Over the course of the 16-game regular season, the Pittsburgh Steelers ran just 13 plays from either 10 or 01 personnel—that is, either one running back or one tight end on the field along with four wide receivers. All but three of those plays came from Week Nine on, after Le’Veon Bell’s injury.
In eight of those 13 sets, the Steelers ran with no running back, with the other two involving no tight end. Seven of those 10 snaps occurred in the first three games following Bell’s injury, with the remaining three each coming in separate games. Curiously, none of those plays were run after DeAngelo Williams’ injury in the season finale.
But the Steelers clearly had time to adjust, and to plan, after losing both Bell and Williams, and that resulted in Todd Haley turning to running the 01 personnel on about 11 percent of the offense’s snaps, or eight out of about 75 plays.
Of course, Pittsburgh was without their top two backs, and were starting Fitzgerald Toussaint from the backfield, a second-year former undrafted free agent who was signed to the practice squad following the preseason, and spent the last six games of the year on the 53-man roster, active for the last five after bypassing Jordan Todman on the depth chart.

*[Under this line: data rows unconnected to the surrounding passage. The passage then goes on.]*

Relaxed structures: Pnma NiGe(011) on P-3m1 BaMg2Sb2(0001)

4 cells of NiGe(011) on 7 of BaMg2Sb2(0001), with [1-11] along [1-100]; the film is strained by +0.5% and −3.7% in the plane and +2.1% along its normal. The learned potential PET-MAD placed the film on the substrate, for up to three pairs of terminations. DFT then relaxed up to 6 Å on each side of the interface, with the rest of the substrate held and the rest of the film rigid, and the same atoms of each slab alone.

The interface (21 Ba, 64 Ge, 42 Mg, 64 Ni and 42 Sb atoms), relaxed in r2SCAN+rVV10:
233
Lattice="0 8.2721 0 -16.7156 -4.136 0 0 0 48" pbc="T T F"
Mg -14.332 -2.755 6.715
Mg -11.944 1.381 6.715
Mg -7.168 1.381 6.715
Mg -2.392 1.381 6.715
Mg -9.556 5.517 6.715
Mg -4.78 5.517 6.715
Mg -0.004 5.517 6.715
Sb -11.942 -1.378 7.248
Sb -7.166 -1.378 7.248
Sb -14.33 2.758 7.248
Sb -9.554 2.758 7.248
Sb -4.778 2.758 7.248
Sb -0.002 2.758 7.248
Sb -2.39 6.894 7.248
Ba -14.326 0.003 9.553
Ba -9.55 0.003 9.553
Ba -4.775 0.003 9.553
Ba 0.001 0.003 9.553
Ba -11.938 4.139 9.553
Ba -7.162 4.139 9.553
Ba -2.387 4.139 9.553
Sb -14.328 -2.757 11.735
Sb -11.94 1.379 11.735
Sb -7.164 1.379 11.735
Sb -2.388 1.379 11.735
Sb -9.552 5.515 11.735
Sb -4.776 5.515 11.735
Sb 0 5.515 11.735
Mg -11.94 -1.379 12.613
Mg -7.164 -1.379 12.613
Mg -14.328 2.757 12.613
Mg -9.552 2.757 12.613
Mg -4.776 2.757 12.613
Mg 0 2.757 12.613
Mg -2.388 6.893 12.613
Mg -14.328 -2.757 14.631
Mg -11.94 1.379 14.631
Mg -7.164 1.379 14.631
Mg -2.388 1.379 14.631
Mg -9.552 5.515 14.631
Mg -4.776 5.515 14.631
Mg 0 5.515 14.631
Sb -11.94 -1.379 15.508
Sb -7.164 -1.379 15.508
Sb -14.328 2.757 15.508
Sb -9.552 2.757 15.508
Sb -4.776 2.757 15.508
Sb 0 2.757 15.508
Sb -2.388 6.893 15.508
Ba -14.328 0 17.696
Ba -9.552 0 17.696
Ba -4.776 0 17.696
Ba 0 0 17.696
Ba -11.94 4.136 17.696
Ba -7.164 4.136 17.696
Ba -2.388 4.136 17.696
Sb -14.328 -2.757 19.884
Sb -11.94 1.379 19.884
Sb -7.164 1.379 19.884
Sb -2.388 1.379 19.884
Sb -9.552 5.515 19.884
Sb -4.776 5.515 19.884
Sb 0 5.515 19.884
Mg -11.94 -1.379 20.761
Mg -7.164 -1.379 20.761
Mg -14.328 2.757 20.761
Mg -9.552 2.757 20.761
Mg -4.776 2.757 20.761
Mg 0 2.757 20.761
Mg -2.388 6.893 20.761
Mg -14.328 -2.757 22.78
Mg -11.94 1.379 22.78
Mg -7.164 1.379 22.78
Mg -2.388 1.379 22.78
Mg -9.552 5.515 22.78
Mg -4.776 5.515 22.78
Mg 0 5.515 22.78
Sb -11.94 -1.379 23.657
Sb -7.164 -1.379 23.657
Sb -14.328 2.757 23.657
Sb -9.552 2.757 23.657
Sb -4.776 2.757 23.657
Sb 0 2.757 23.657
Sb -2.388 6.893 23.657
Ba -4.908 -0.07 25.687
Ba -7.142 4.126 25.712
Ba -2.361 4.099 25.727
Ba -9.596 0.149 25.774
Ba -14.229 -0.014 25.875
Ba -0.027 8.19 25.954
Ba -11.868 4.313 26.155
Sb -2.67 1.258 27.681
Sb -16.685 1.013 27.886
Sb -4.701 5.491 27.867
Sb -8.926 5.984 27.87
Sb -7.285 1.319 28.121
Sb -14.646 -2.723 28.284
Sb -11.897 1.637 28.36
Mg -4.905 2.71 28.596
Mg -14.464 2.793 29.1
Mg -0.525 2.458 29.175
Mg -8.202 3.781 29.333
Mg -10.745 -0.813 29.401
Mg -2.31 5.671 29.415
Mg -4.935 -0.404 29.494
Ge -13.073 -1.777 30.264
Ge -11.471 3.505 30.344
Ge -7.537 -1.809 30.404
Ge -15.786 0.522 30.437
Ge -8.832 1.255 30.448
Ge -3.036 1.442 30.407
Ge -0.435 7.624 30.387
Ge -4.827 4.566 30.509
Ni -15.29 -1.715 31.061
Ni -11.068 1.342 31.151
Ni -11.109 -2.727 31.298
Ni -6.879 0.246 31.312
Ni -2.718 3.549 31.293
Ni -2.661 7.602 31.323
Ni -5.112 2.387 31.355
Ni -13.511 4.436 31.401
Ni -13.618 0.243 31.481
Ni -15.237 2.465 31.497
Ni -6.94 4.464 31.452
Ni -9.36 -0.72 31.609
Ni -1.01 1.347 31.608
Ni -9.368 3.288 31.571
Ni -0.979 5.606 31.669
Ni -5.305 6.493 31.705
Ge -13.06 2.313 32.316
Ge -15.652 -3.646 32.404
Ge -11.562 -0.605 32.395
Ge -4.729 0.306 32.398
Ge -7.267 2.386 32.355
Ge -0.607 3.427 32.355
Ge -8.995 5.398 32.415
Ge -3.192 5.618 32.401
Ge -14.663 -0.886 33.294
Ge -7.922 -0.041 33.425
Ge -2.104 0.188 33.425
Ge -10.511 2.171 33.357
Ge -3.752 3.102 33.367
Ge -12.158 5.139 33.35
Ge -16.293 2.128 33.507
Ge -6.365 5.347 33.516
Ni -14.229 1.193 34.224
Ni -10.066 4.255 34.239
Ni -14.29 -2.99 34.291
Ni -5.853 -0.856 34.271
Ni -10.099 0.061 34.265
Ni -1.663 2.245 34.272
Ni -5.92 3.195 34.252
Ni -1.758 6.315 34.278
Ni -12.562 -1.03 34.529
Ni -16.683 0.062 34.525
Ni -8.355 2.067 34.504
Ni -12.491 3.132 34.527
Ni -16.708 -4.072 34.605
Ni -8.376 -2.025 34.603
Ni -4.144 1.112 34.566
Ni -4.196 5.197 34.565
Ge -10.542 -1.945 35.44
Ge -12.09 1.022 35.431
Ge -6.318 1.196 35.445
Ge -14.657 3.258 35.448
Ge -2.145 4.292 35.437
Ge -3.721 7.255 35.446
Ge -16.245 -2.021 35.454
Ge -7.929 4.119 35.453
Ge -13.61 -2.191 36.39
Ge -6.863 -1.328 36.383
Ge -15.22 0.74 36.383
Ge -9.431 0.911 36.39
Ge -2.684 1.774 36.383
Ge -11.041 3.842 36.383
Ge -5.253 4.013 36.39
Ge -1.074 7.115 36.39
Ni -9.028 -1.209 37.259
Ni -13.174 -0.127 37.264
Ni -0.638 0.907 37.264
Ni -4.849 1.893 37.259
Ni -8.995 2.975 37.264
Ni -13.207 3.961 37.259
Ni -0.67 4.995 37.259
Ni -4.817 6.077 37.264
Ni -11.48 -2.386 37.579
Ni -15.574 -1.264 37.588
Ni -3.038 -0.23 37.588
Ni -7.302 0.716 37.579
Ni -11.396 1.838 37.588
Ni -15.659 2.784 37.579
Ni -3.123 3.818 37.579
Ni -7.217 4.94 37.588
Ge -15.229 -3.415 38.42
Ge -11.05 -0.313 38.42
Ge -5.217 -0.115 38.422
Ge -13.575 1.953 38.422
Ge -6.871 2.789 38.42
Ge -1.038 2.987 38.422
Ge -9.396 5.056 38.422
Ge -2.692 5.891 38.42
Ge -14.155 -0.535 39.458
Ge -8.414 -0.386 39.468
Ge -1.619 0.499 39.458
Ge -9.977 2.567 39.458
Ge -4.235 2.716 39.468
Ge -12.592 4.784 39.468
Ge -5.798 5.669 39.458
Ge -0.056 5.819 39.468
Ni -16.357 -0.488 40.24
Ni -3.821 0.546 40.24
Ni -12.178 2.614 40.24
Ni -7.999 5.716 40.24
Ni -12.072 -1.422 40.266
Ni -7.893 1.68 40.266
Ni -16.251 3.748 40.266
Ni -3.714 4.783 40.266
Ni -14.642 -2.542 40.483
Ni -6.263 -0.473 40.455
Ni -10.463 0.56 40.483
Ni -14.621 1.595 40.455
Ni -2.084 2.629 40.455
Ni -6.284 3.662 40.483
Ni -10.442 4.697 40.455
Ni -2.105 6.764 40.483
Ge -9.912 -1.522 41.339
Ge -12.656 0.596 41.346
Ge -5.733 1.58 41.339
Ge -0.119 1.631 41.346
Ge -14.091 3.648 41.339
Ge -8.477 3.699 41.346
Ge -1.554 4.682 41.339
Ge -4.298 6.801 41.346

The strained slab of Pnma NiGe(011) alone (64 Ge and 64 Ni atoms), relaxed in r2SCAN+rVV10:
128
Lattice="0 8.2721 0 -16.7156 -4.136 0 0 0 24" pbc="T T F"
Ge -13.028 -1.771 6.499
Ge -7.411 -1.736 6.515
Ge -15.769 0.332 6.515
Ge -8.849 1.332 6.499
Ge -3.232 1.367 6.515
Ge -11.59 3.433 6.514
Ge -4.67 4.434 6.499
Ge -0.49 7.535 6.498
Ni -15.207 -1.739 7.421
Ni -11.028 1.363 7.421
Ni -6.849 4.465 7.421
Ni -2.67 7.567 7.42
Ni -6.896 0.315 7.457
Ni -15.253 2.382 7.458
Ni -2.717 3.417 7.457
Ni -11.075 5.483 7.457
Ni -9.328 -0.681 7.651
Ni -13.625 0.246 7.656
Ni -1.089 1.281 7.655
Ni -5.149 2.421 7.652
Ni -9.447 3.349 7.655
Ni -13.507 4.489 7.651
Ni -0.97 5.523 7.651
Ni -5.268 6.451 7.656
Ge -15.708 -3.743 8.425
Ge -11.529 -0.643 8.424
Ge -4.741 0.253 8.422
Ge -13.098 2.321 8.421
Ge -7.351 2.461 8.425
Ge -0.562 3.355 8.422
Ge -8.92 5.424 8.422
Ge -3.171 5.563 8.425
Ge -14.657 -0.866 9.489
Ge -7.94 -0.012 9.49
Ge -2.12 0.168 9.488
Ge -16.298 2.056 9.49
Ge -10.478 2.236 9.489
Ge -3.762 3.091 9.49
Ge -12.119 5.158 9.49
Ge -6.3 5.338 9.489
Ni -14.287 -3.012 10.347
Ni -10.108 0.091 10.346
Ni -5.929 3.193 10.347
Ni -10.036 4.3 10.35
Ni -1.75 6.295 10.347
Ni -5.856 -0.87 10.35
Ni -14.215 1.198 10.35
Ni -1.679 2.232 10.351
Ni -16.714 -4.115 10.627
Ni -8.335 -2.018 10.639
Ni -12.535 -1.014 10.627
Ni -16.693 0.05 10.639
Ni -4.156 1.084 10.638
Ni -8.357 2.089 10.627
Ni -12.515 3.153 10.64
Ni -4.178 5.191 10.627
Ge -16.253 -2.065 11.519
Ge -10.5 -1.919 11.521
Ge -12.074 1.037 11.519
Ge -6.321 1.183 11.52
Ge -14.68 3.251 11.521
Ge -7.895 4.139 11.52
Ge -2.143 4.285 11.521
Ge -3.716 7.242 11.52
Ge -13.611 -2.19 12.466
Ge -6.863 -1.327 12.459
Ge -15.22 0.741 12.459
Ge -9.432 0.912 12.466
Ge -2.684 1.776 12.459
Ge -11.041 3.844 12.459
Ge -5.253 4.014 12.466
Ge -1.074 7.117 12.466
Ni -9.028 -1.207 13.335
Ni -13.175 -0.125 13.34
Ni -0.638 0.909 13.34
Ni -4.849 1.895 13.335
Ni -8.996 2.977 13.34
Ni -13.207 3.963 13.335
Ni -0.67 4.997 13.335
Ni -4.817 6.079 13.34
Ni -11.48 -2.384 13.655
Ni -15.575 -1.262 13.664
Ni -3.038 -0.228 13.664
Ni -7.302 0.718 13.655
Ni -11.396 1.84 13.664
Ni -15.659 2.786 13.655
Ni -3.123 3.82 13.655
Ni -7.217 4.942 13.664
Ge -15.229 -3.413 14.496
Ge -11.05 -0.311 14.496
Ge -5.217 -0.113 14.498
Ge -13.575 1.955 14.498
Ge -6.871 2.791 14.496
Ge -1.038 2.989 14.498
Ge -9.396 5.057 14.498
Ge -2.692 5.893 14.496
Ge -14.156 -0.533 15.534
Ge -8.414 -0.384 15.543
Ge -1.619 0.501 15.534
Ge -9.977 2.569 15.534
Ge -4.235 2.718 15.543
Ge -12.593 4.786 15.543
Ge -5.798 5.671 15.534
Ge -0.056 5.82 15.543
Ni -12.072 -1.42 16.342
Ni -16.357 -0.486 16.316
Ni -3.821 0.548 16.316
Ni -7.893 1.682 16.342
Ni -12.178 2.616 16.316
Ni -16.251 3.75 16.342
Ni -3.715 4.784 16.342
Ni -8 5.718 16.316
Ni -6.263 -0.471 16.53
Ni -14.621 1.597 16.53
Ni -2.084 2.631 16.53
Ni -10.442 4.699 16.53
Ni -14.642 -2.54 16.559
Ni -10.463 0.562 16.559
Ni -6.284 3.664 16.559
Ni -2.105 6.766 16.559
Ge -9.912 -1.52 17.415
Ge -12.656 0.598 17.422
Ge -5.733 1.582 17.415
Ge -0.119 1.632 17.422
Ge -14.091 3.65 17.415
Ge -8.477 3.7 17.422
Ge -1.554 4.684 17.415
Ge -4.298 6.802 17.422
Relaxed structures from a DFT study of cyclo[C(CH3)CH2CH2CH2CH] adsorbed on Si-terminated ZrSi2(021) (axes c < a < b)

They can include metastable forms and reference structures, such as a clean host or a free molecule. Learned potentials proposed many of the starting structures, and made any amorphous part.

A slab (C6H10Si36Zr18), relaxed in rev-vdW-DF2 with the first 30 atoms held:
70
Lattice="9.9472 0 0 -3.7619 9.2084 0 0 0 27.5" pbc="T T F"
Si 2.498 0.55 6
Si 4.559 3.619 6
Si 6.621 6.689 6
Si 7.399 1.712 6.352
Si -0.487 4.781 6.352
Si 1.575 7.851 6.352
Zr 9.669 0.187 7.045
Zr 1.783 3.256 7.045
Zr 3.845 6.326 7.045
Zr 4.782 1.242 7.301
Zr 6.844 4.311 7.301
Zr -1.041 7.381 7.301
Si -0.833 2.787 7.993
Si 1.229 5.856 7.993
Si 3.291 8.926 7.993
Si 2.007 0.879 8.345
Si 4.068 3.949 8.345
Si 6.13 7.018 8.345
Si 5.917 2.707 9.291
Si -1.969 5.777 9.291
Si 0.093 8.846 9.291
Si 8.756 0.8 9.642
Si 0.871 3.869 9.642
Si 2.932 6.939 9.642
Zr 3.141 2.345 10.335
Zr 5.202 5.414 10.335
Zr -2.683 8.484 10.335
Zr 6.14 0.33 10.591
Zr 8.202 3.4 10.591
Zr 0.316 6.469 10.591
Si 0.514 1.9 11.271
Si 2.566 4.945 11.294
Si 4.616 8.013 11.257
Si -2.463 6.091 11.637
Si -0.386 9.184 11.637
Si 5.394 3.051 11.675
Si 7.222 1.822 12.578
Si -0.635 4.87 12.575
Si 1.446 7.957 12.578
Si -3.572 9.092 12.878
Si 2.259 2.932 13.092
Si 4.329 5.991 13.088
Zr -1.182 7.479 13.553
Zr 4.55 1.375 13.669
Zr 6.63 4.457 13.662
Zr -0.421 2.486 13.8
Zr 3.769 8.654 13.822
Zr 1.68 5.554 13.875
Si 6.122 7.208 14.403
Si 1.757 0.76 14.5
Si 3.883 4.056 14.595
Si 7.006 1.974 14.907
Si -0.849 5.016 14.914
Si 1.246 8.105 14.915
H 4.906 8.927 15.939
C 5.857 8.331 15.999
C 0.849 0.17 16.197
H -0.435 1.96 16.41
H -1.4 7.825 16.453
C 0.352 1.408 16.964
H 5.756 6.409 17.089
C -1.941 8.565 17.074
H 1.178 2.111 17.158
C 5.818 7.486 17.313
H -1.171 9.2 17.542
H -0.108 1.141 17.932
H 4.923 7.731 17.906
C -2.828 7.821 18.084
H -2.333 6.918 18.47
H -3.044 8.463 18.95

A slab (C6H10Si36Zr18), relaxed in rev-vdW-DF2 with the first 30 atoms held:
70
Lattice="9.9472 0 0 -3.7619 9.2084 0 0 0 27.5" pbc="T T F"
Si 2.498 0.55 6
Si 4.559 3.619 6
Si 6.621 6.689 6
Si 7.399 1.712 6.352
Si -0.487 4.781 6.352
Si 1.575 7.851 6.352
Zr 9.669 0.187 7.045
Zr 1.783 3.256 7.045
Zr 3.845 6.326 7.045
Zr 4.782 1.242 7.301
Zr 6.844 4.311 7.301
Zr -1.041 7.381 7.301
Si -0.833 2.787 7.993
Si 1.229 5.856 7.993
Si 3.291 8.926 7.993
Si 2.007 0.879 8.345
Si 4.068 3.949 8.345
Si 6.13 7.018 8.345
Si 5.917 2.707 9.291
Si -1.969 5.777 9.291
Si 0.093 8.846 9.291
Si 8.756 0.8 9.642
Si 0.871 3.869 9.642
Si 2.932 6.939 9.642
Zr 3.141 2.345 10.335
Zr 5.202 5.414 10.335
Zr -2.683 8.484 10.335
Zr 6.14 0.33 10.591
Zr 8.202 3.4 10.591
Zr 0.316 6.469 10.591
Si 0.508 1.88 11.295
Si 2.556 4.944 11.264
Si 4.638 8.04 11.271
Si 5.422 3.018 11.635
Si -2.446 6.115 11.634
Si -0.427 9.194 11.674
Si 7.256 1.794 12.567
Si -0.615 4.887 12.577
Si 1.402 7.962 12.574
Si 4.315 6.022 12.889
Si 2.275 2.931 13.1
Si -3.561 9.064 13.101
Zr 6.703 4.404 13.54
Zr 4.572 1.392 13.667
Zr -1.27 7.515 13.66
Zr 1.696 5.587 13.819
Zr 3.702 8.617 13.808
Zr -0.38 2.484 13.873
Si 4.082 4.171 14.445
Si 5.918 6.9 14.486
Si 1.828 0.992 14.596
Si 7.043 1.944 14.9
Si -0.831 5.03 14.915
Si 1.169 8.106 14.901
C 3.899 5.3 16.074
H 2.898 5.799 16.088
C 5.009 6.437 16.218
H 3.596 8.168 16.169
H 6.034 3.716 16.832
C 4.405 7.728 16.796
H 7.066 5.899 16.907
H 5.178 8.497 16.951
H 3.617 3.439 17.25
C 4.063 4.442 17.348
C 6.021 5.852 17.255
C 5.577 4.415 17.555
H 3.908 7.54 17.767
H 3.571 4.939 18.204
H 5.97 6.461 18.174
H 5.873 4.081 18.561

A slab (C6H10Si36Zr18), relaxed in rev-vdW-DF2 with the first 30 atoms held:
70
Lattice="9.9472 0 0 -3.7619 9.2084 0 0 0 27.5" pbc="T T F"
Si 2.498 0.55 6
Si 4.559 3.619 6
Si 6.621 6.689 6
Si 7.399 1.712 6.352
Si -0.487 4.781 6.352
Si 1.575 7.851 6.352
Zr 9.669 0.187 7.045
Zr 1.783 3.256 7.045
Zr 3.845 6.326 7.045
Zr 4.782 1.242 7.301
Zr 6.844 4.311 7.301
Zr -1.041 7.381 7.301
Si -0.833 2.787 7.993
Si 1.229 5.856 7.993
Si 3.291 8.926 7.993
Si 2.007 0.879 8.345
Si 4.068 3.949 8.345
Si 6.13 7.018 8.345
Si 5.917 2.707 9.291
Si -1.969 5.777 9.291
Si 0.093 8.846 9.291
Si 8.756 0.8 9.642
Si 0.871 3.869 9.642
Si 2.932 6.939 9.642
Zr 3.141 2.345 10.335
Zr 5.202 5.414 10.335
Zr -2.683 8.484 10.335
Zr 6.14 0.33 10.591
Zr 8.202 3.4 10.591
Zr 0.316 6.469 10.591
Si 0.514 1.881 11.278
Si 2.58 4.95 11.285
Si 4.637 8.022 11.278
Si 5.395 3.058 11.662
Si -2.49 6.13 11.664
Si -0.429 9.195 11.663
Si 7.22 1.832 12.596
Si -0.66 4.9 12.594
Si 1.4 7.965 12.594
Si 2.234 2.929 12.986
Si 4.323 6.026 13.001
Si -3.564 9.073 13.007
Zr 4.551 1.393 13.638
Zr 6.62 4.465 13.637
Zr -1.263 7.531 13.646
Zr -0.399 2.492 13.864
Zr 1.669 5.559 13.877
Zr 3.728 8.635 13.864
Si 1.814 1.016 14.525
Si 3.887 4.06 14.481
Si 5.937 7.148 14.532
Si 7.022 1.966 14.934
Si -0.869 5.032 14.93
Si 1.2 8.109 14.929
H 1.819 5.445 16.602
H 3.651 1.433 16.951
H 3.885 6.543 16.962
H 1.554 3.204 17.293
H 5.521 4.512 17.492
C 4.434 4.527 17.608
C 2.178 5.303 17.642
H 5.217 1.918 17.665
C 3.638 5.795 17.738
C 4.126 2.006 17.771
C 3.672 3.422 17.753
C 2.222 3.792 17.949
H 1.481 5.864 18.28
H 3.821 1.506 18.706
H 3.847 6.282 18.709
H 1.912 3.566 18.987

A slab (C6H10Si36Zr18), relaxed in rev-vdW-DF2 with the first 30 atoms held:
70
Lattice="9.9472 0 0 -3.7619 9.2084 0 0 0 27.5" pbc="T T F"
Si 2.498 0.55 6
Si 4.559 3.619 6
Si 6.621 6.689 6
Si 7.399 1.712 6.352
Si -0.487 4.781 6.352
Si 1.575 7.851 6.352
Zr 9.669 0.187 7.045
Zr 1.783 3.256 7.045
Zr 3.845 6.326 7.045
Zr 4.782 1.242 7.301
Zr 6.844 4.311 7.301
Zr -1.041 7.381 7.301
Si -0.833 2.787 7.993
Si 1.229 5.856 7.993
Si 3.291 8.926 7.993
Si 2.007 0.879 8.345
Si 4.068 3.949 8.345
Si 6.13 7.018 8.345
Si 5.917 2.707 9.291
Si -1.969 5.777 9.291
Si 0.093 8.846 9.291
Si 8.756 0.8 9.642
Si 0.871 3.869 9.642
Si 2.932 6.939 9.642
Zr 3.141 2.345 10.335
Zr 5.202 5.414 10.335
Zr -2.683 8.484 10.335
Zr 6.14 0.33 10.591
Zr 8.202 3.4 10.591
Zr 0.316 6.469 10.591
Si 0.513 1.896 11.276
Si 2.572 4.955 11.297
Si 4.624 8.017 11.28
Si -2.468 6.094 11.63
Si -0.387 9.186 11.63
Si 5.395 3.059 11.667
Si 7.225 1.828 12.565
Si -0.637 4.87 12.567
Si 1.434 7.959 12.58
Si -3.57 9.077 12.94
Si 2.263 2.937 13.097
Si 4.322 6.005 13.094
Zr -1.192 7.481 13.535
Zr 4.554 1.386 13.648
Zr 6.625 4.471 13.648
Zr -0.424 2.485 13.804
Zr 3.725 8.659 13.815
Zr 1.673 5.56 13.877
Si 1.818 0.797 14.473
Si 6.134 7.229 14.492
Si 3.888 4.072 14.59
Si 6.997 1.986 14.885
Si -0.862 5.017 14.898
Si 1.2 8.113 14.918
H 4.32 8.904 16.142
C 1.083 0.242 16.224
H -0.347 1.947 16.202
C 6.402 8.109 16.271
H 1.982 0.051 16.836
C 0.23 1.323 16.926
H -1.829 6.894 16.903
C 5.057 8.55 16.901
C -2.861 7.11 17.219
H 6.544 6.15 17.251
H 4.566 7.725 17.44
H 0.846 2.032 17.499
C 9.149 0.56 17.77
H 8.26 1.165 18.009
H -2.818 7.516 18.245
H 9.6 0.241 18.724

A slab (C6H10Si36Zr18), relaxed in rev-vdW-DF2 with the first 30 atoms held:
70
Lattice="9.9472 0 0 -3.7619 9.2084 0 0 0 27.5" pbc="T T F"
Si 2.498 0.55 6
Si 4.559 3.619 6
Si 6.621 6.689 6
Si 7.399 1.712 6.352
Si -0.487 4.781 6.352
Si 1.575 7.851 6.352
Zr 9.669 0.187 7.045
Zr 1.783 3.256 7.045
Zr 3.845 6.326 7.045
Zr 4.782 1.242 7.301
Zr 6.844 4.311 7.301
Zr -1.041 7.381 7.301
Si -0.833 2.787 7.993
Si 1.229 5.856 7.993
Si 3.291 8.926 7.993
Si 2.007 0.879 8.345
Si 4.068 3.949 8.345
Si 6.13 7.018 8.345
Si 5.917 2.707 9.291
Si -1.969 5.777 9.291
Si 0.093 8.846 9.291
Si 8.756 0.8 9.642
Si 0.871 3.869 9.642
Si 2.932 6.939 9.642
Zr 3.141 2.345 10.335
Zr 5.202 5.414 10.335
Zr -2.683 8.484 10.335
Zr 6.14 0.33 10.591
Zr 8.202 3.4 10.591
Zr 0.316 6.469 10.591
Si 0.513 1.882 11.277
Si 2.576 4.952 11.278
Si 4.641 8.018 11.282
Si 5.393 3.059 11.665
Si -2.492 6.128 11.665
Si -0.429 9.198 11.664
Si 7.22 1.831 12.597
Si -0.666 4.901 12.595
Si 1.4 7.971 12.594
Si 2.254 2.937 12.997
Si 4.305 5.999 12.998
Si -3.561 9.094 12.997
Zr 4.555 1.395 13.643
Zr 6.614 4.463 13.646
Zr -1.263 7.536 13.642
Zr -0.397 2.495 13.866
Zr 1.664 5.562 13.865
Zr 3.731 8.631 13.861
Si 1.814 1.016 14.528
Si 3.866 4.073 14.52
Si 5.947 7.15 14.504
Si 7.02 1.96 14.936
Si -0.86 5.031 14.934
Si 1.207 8.107 14.932
H 5.78 4.572 16.863
H 3.982 6.098 17.067
H -1.097 7.692 17.083
H 5.285 8.395 17.455
H -2.131 9.045 17.619
H -2.007 5.149 17.669
C 5.653 7.386 17.655
C -1.834 8.011 17.846
C 5.735 5.011 17.876
C 4.747 6.201 17.856
C 6.95 7.085 17.875
C 7.107 5.624 18.221
H 5.432 4.205 18.558
H 4.196 6.296 18.811
H -1.296 8.001 18.809
H 7.357 5.52 19.295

As much as the coaching staff may have shown trust in Toussaint—and Todman, for that matter—during the game, however, they still turned to creative means in order to help limit their workload to help avoid the risk of overwhelming them, the former in particular, with a level of responsibility they haven’t been accustomed to after hardly playing all season.
That meant simply running a handful of plays without a running back on the field at all, though on four of those plays, either Markus Wheaton or Antonio Brown (each doing so twice) lined up in the backfield before running a route.
As should go without saying, all eight of these plays were passing plays, as it is rather difficult to run the ball without a running back on the field, but the truth is that this package was far from successful. In fact, it didn’t particularly work well at all.
To begin with, two of the eight plays produced two of the Bengals’ four sacks, including the Vontaze Burfict sack that injured Ben Roethlisberger and still runs the risk of derailing the Steelers’ playoffs hopes.
On the six plays in which a pass was thrown, four were completed for a total of just 17 yards, a yards per pass attempt of under three yards. Only one play resulted in a first down. It is worth noting that all were plays with a long distance to go for a first down.
With Brown out for the next game, of course, and with Williams still out, this greatly complicates the strategy of using more four-receiver sets, if that was indeed the plan, and that would involve putting rookie Sammie Coates on the field. This will be something to watch for during the game tomorrow.